**What this task involves**
According to the text about making chocolate truffles, what must the dark chocolate be added to for it to become thick and shiny?

**Text block**
- - - - -
Last weekend, one of those perilous occasions where truffles
are most definitely called for, or so I like to think, arose.,, I can only
blame my boyfriend, (seemingly a more and more regular feature on this blog...starting
to suspect I’m a feeder) who is somewhat an over-achiever; one of those
annoying people that is always doing something worth celebrating, which, in my
rather food driven world, obviously means something worth cooking for. This
time round, forgetting the carrot cakes and pork pies of old, the leftover dark
chocolate in the fridge was the star of the show.
Feeling like the Hermione Granger of the kitchen (I would
say Harry, but I don’t suit glasses..) the somewhat miraculous transformation
of a matt block of dark chocolate to the thick, spectacularly shiny,
see-your-face-in-it stuff that appears when it is added to hot cream, is
nothing short of magic. And it really is as easy as Hermione makes mending
those ugly aforementioned glasses look; once you have mixed, flavoured and
tasted to your heart’s content, all that is needed is to leave the bowl to its
own devices in the fridge for a few hours before rolling into balls. Easy peasy.
- - - - -
**Information supplied**
Calculated properties

Ag3Sn intermetallic (P63/mmc); r2SCAN+rVV10; current spin polarization (I_maj − I_min)/(I_maj + I_min): 0.00 %; RMS Fermi velocity vF,rms: 10.77 10⁵ m/s; lowest Drude plasma frequency in any crystal direction: 6.23 eV; ρλ: 13.2 10⁻¹⁶ Ω m²; ρλ along the best axis: 11.9 10⁻¹⁶ Ω m²; (ρλ)_max (worst axis): 14.0 10⁻¹⁶ Ω m²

First-principles data

CsTlSe (cesium thallium selenide) in No. 129 / r2SCAN / median of the optical transition energies 4.018 eV
MgC2 in P42/mnm, +1.6% biaxial strain in the (001) plane, other dimensions held / r2SCAN / median of the optical transition energies 7.143 eV / energy relative to the unstrained structure 4.793 meV/atom / mean in-plane stress (negative in compression) 3.709 GPa
antifluorite magnesium germanide in No. 225, +2% strain applied along the [001] axis / PBEsol / median of the optical transition energies 2.677 eV / energy relative to the unstrained structure 2.701 meV/atom / uniaxial stress (tension positive) 2.054 GPa
C5N4 in No. 161, (11-20)-plane biaxial strain: +3%, cell clamped out of plane / HSE06+BSE / median of the optical transition energies 10.56 eV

First-principles data

When electrons in Cd4ZnS5 (R3m) is calculated with r²SCAN + SOC, the maximum PF/τ at 300 K is 1.6 ×10¹⁰ W/(m K² s), the maximum PF/τ at 600 K is 4.4 ×10¹⁰ W/(m K² s) and the maximum PF/τ at 900 K is 7.9 ×10¹⁰ W/(m K² s).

[HSE06+BSE] titanium dioxide (space group No. 12): E_b^exc of the direct-exciton ground state = 0.529 eV, lowest bright exciton energy = 3.707 eV, index of refraction n at a wavelength of 589 nm accounting for electron-hole attraction = 2.513 [experiment: TiO2 (phase not stated): refractive index 2.853 (single crystal, at 435.8 nm, 298 K); TiO2 (rutile, P42/mnm): exciton binding energy 4 meV (1.6 K, approximate, 1s exciton peak below main edge, wavelength-modulated optical absorption)]
[HSE06+BSE] yttrium niobate (space group No. 13), external pressure of 2.5 GPa: E_b^exc of the direct-exciton ground state = 1.075 eV, lowest bright exciton energy = 4.800 eV, index of refraction n at a wavelength of 589 nm accounting for electron-hole attraction = 2.245
[HSE06+BSE] fluorite calcium fluoride: E_b^exc of the direct-exciton ground state = 1.317 eV, lowest bright exciton energy = 8.325 eV, index of refraction n at a wavelength of 589 nm accounting for electron-hole attraction = 1.576 [experiment: exciton binding energy 1 eV (single crystal, from exciton peak to conduction band bottom, spectra accuracy about 0.6 eV, X-ray emission/quantum yield spectra), refractive index 1.42 (fluorite, polycrystal, at 2000 nm)]
[HSE06+BSE] HZO (space group No. 119), (001) biaxial strain, ε = -1.5%: E_b^exc of the direct-exciton ground state = 0.613 eV, lowest bright exciton energy = 5.495 eV, index of refraction n at a wavelength of 589 nm accounting for electron-hole attraction = 2.109
[HSE06+BSE] LiO (space group C2/m), at 6 GPa: E_b^exc of the direct-exciton ground state = 2.785 eV, lowest bright exciton energy = 4.511 eV
[HSE06+BSE] Li7TaO6 (space group No. 146), (0001) biaxial strain, ε = +2.4%: E_b^exc of the direct-exciton ground state = 1.876 eV, lowest bright exciton energy = 4.217 eV, index of refraction n at a wavelength of 589 nm accounting for electron-hole attraction = 2.002
[HSE06+BSE] ilmenite sodium niobate, (0001) biaxial strain, ε = +2%: E_b^exc of the direct-exciton ground state = 1.264 eV, lowest bright exciton energy = 4.383 eV, index of refraction n at a wavelength of 589 nm accounting for electron-hole attraction = 2.124
[HSE06+BSE] YScV2O8 (space group No. 82): E_b^exc of the direct-exciton ground state = 1.077 eV, lowest bright exciton energy = 3.468 eV, index of refraction n at a wavelength of 589 nm accounting for electron-hole attraction = 2.333
[HSE06+BSE] Ba2SrSO6 (space group Fm-3m): E_b^exc of the direct-exciton ground state = 0.964 eV, index of refraction n at a wavelength of 589 nm accounting for electron-hole attraction = 1.998
[HSE06+BSE] LiBiTi2O6 (space group No. 25): E_b^exc of the direct-exciton ground state = 0.844 eV, lowest bright exciton energy = 4.162 eV, index of refraction n at a wavelength of 589 nm accounting for electron-hole attraction = 2.344
[HSE06+BSE] Ca3Ga3Si2TaO14 (space group P321): E_b^exc of the direct-exciton ground state = 1.145 eV, lowest bright exciton energy = 4.822 eV, index of refraction n at a wavelength of 589 nm accounting for electron-hole attraction = 1.900
[HSE06+BSE] magnesium orthotitanate (space group No. 12): E_b^exc of the direct-exciton ground state = 1.025 eV, lowest bright exciton energy = 3.618 eV, index of refraction n at a wavelength of 589 nm accounting for electron-hole attraction = 2.119 [experiment: Mg2TiO4 (cubic, Fd-3m): refractive index 1.959 (at 589 nm)]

W3ReSSe7 (P1) by r2SCAN+D3(BJ) -> cell parameter a 3.261 Å, unit-cell edge length b 5.688 Å, c 13.45 Å
ordered Cd₀.₃₇₅Hg₀.₆₂₅Te (Cm, monoclinic), Bi_Te (site 6 of 8), substitution level 1/16 by MACE-MPA-0 (machine-learned potential) -> ΔE_sub 1.1 eV
HfTiNbSi₆ (Imm2, orthorhombic) by MS-B86bl (remark: doubtful: it includes the strain energy of another functional's geometry) -> heat of formation -0.3 eV/atom
MgPtNiAl (F4̄3m, cubic) by DFT (r2SCAN) -> density of states N(E) averaged over approximately E_F ± 0.2 eV 0.476 states/eV per atom, Fermi-surface average of v_F 6.744 10⁵ m/s
Ni₄ZnO₅ (Immm, orthorhombic) by hybrid DFT (HSE06) (remark: not the ground state) -> largest local spin magnetic moment μ_spin 1.759 Bohr magnetons
CsNa₂Bi(0001) surface (P3̄m1, trigonal), 11.4 Å thick film by hybrid DFT (HSE06) -> mean nearest-neighbor separation 3.373 Å, extent of the slab's atomic coordinates along the surface normal 9.210 Å, minimum nearest-neighbour distance 3.218 Å
Sc₅GeTe₄(100) surface (I4/m, tetragonal), 18.2 Å thick film by PET-OMat-S (machine-learned potential) -> γ_surf 0.6 J m-2
Y2TeS (P63/mmc), (11-20) surface, 10.0 Å film by DFT (r2SCAN) -> work function φ 2.9 eV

Simulation summary

| Crystal | Space group | Theory | Magnetic moment per atom [μB/atom] |
|---|---|---|---|
| Mg₄FeRh₅ | P4/mmm | HISS | 0.48 |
- - - - -
**Response to this task**
Hot cream.